Comb through your father's financial statements for life insurance payment transactions. Individuals often store life insurance in a bank safe deposit box, so explore this possibility too.
Next, contact your dad's attorney, accountant, financial advisor, and insurance agent. One of these individuals may be familiar with his will, end-of-life plan, or life insurance policy.
Search personal files in your father's home. Examine his income tax returns for reference to life insurance interest income or expense. His address book or cell phone contact list may reference an insurance representative. Watch the mail for a life insurance premium or dividend notice.
Was he a member of an affinity group, union, or the military? These organizations may offer life insurance. Contact his employer as well. Many businesses sponsor group life plans.
Get in touch with the Illinois Department of Insurance or National Association of Insurance Commissioners' Life Insurance Policy Locator Service after your dad passes. IDOI helps consumers find individual life insurance policies for deceased family members that live in Illinois. Be prepared to provide his name, social security number, address, birth date, date of death, copy of the death certificate, and more.

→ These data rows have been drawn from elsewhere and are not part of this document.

Computed values

One impact of a neutral 50 eV Ar atom on Si(100)-2×1 fully covered by Cl-Si-Si-Cl dimers (incident along the normal, aimed at a point 0.1 Å from the highest atom, which is Cl, on a line that passes 0.10 Å from Cl 1.9 Å above the top and 0.67 Å from Si at the top, slab at 0 K) was studied in r2SCAN meta-GGA (remark: not checked against measurements; one trajectory, not a mean), where its lasting energy change (of the relaxed slab and whatever left it, at rest, over the untouched slab and the free projectile) equals 9.89 eV.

HfTaB3 (space group Cmcm), (170) surface / r2SCAN / γ_surf: 3.21 J m⁻²
In2BaSiTeS5 (space group P31) / HSE06+D3 / calculated E_g: 2.62 eV
OsTi2O6 (space group Pbcn) / r2SCAN / largest local moment: 0.99 μ_B / saturation magnetisation μ_0M_s: 0.00 T / energy advantage of parallel spin alignment over the best alternative arrangement: -6 meV per magnetic atom
Cu4CsAs2 (space group R-3m) / r2SCAN / E_form: -0.22 eV per atom
ZnIr5Mg2B2 (space group P4/mbm), (1 1 0) slab / RPBE / C adsorption energy (RPBE): 0.90 eV / O adsorption energy (RPBE): -0.13 eV / RPBE adsorption energy of C relative to that of O: 1.03 eV
HfOSe (space group P213), N on O's site / the study of a defect (r2SCAN+rVV10, against HSE06's band edges) / mid-gap defect formation energy in the most favourable chemical-potential limit: 0.21 eV
AgCuPt2Sr5Sb4Cl2 (space group P3m1) / r2SCAN+rVV10 / density: 6.15 g/cm³ / formation energy ΔE_cp relative to the most competing phases: 187 meV/atom / cohesive energy per atom: 4.04 eV per atom / DOS(E_F): 0.34 per eV per atom
In4BaCs2B4N4 (space group P-6m2) / r2SCAN+rVV10 / K_0: 42 GPa
AlGa4BeIr6 (space group P21), (1 0 -1) slab / r2SCAN / γ_surf: 2.03 J m⁻²
Hf3N4 (space group I4/mmm), (1 0 0) slab / r2SCAN / work function Φ: 3.88 eV
Y2Ba3O6 (space group Cmce) / r2SCAN / E_form: -3.23 eV per atom
ScBiPrNaO6 (space group Pc) / r2SCAN / average volume per atom: 13.2 Å³/atom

NAIC requirements are similar. You will receive a response directly from the life insurance company if a poilcy is found and you are an authorized beneficiary.
In time you can check with the state's unclaimed property office. Life insurers must forward policy death benefits to this agency when they cannot locate a deceased individual's beneficiaries.
Situations like this highlight the importance of sharing life insurance details with loved ones. Leave a trail identifying company name, contact information, and poilcy location. Periodically check beneficiary information to be sure it's up to date.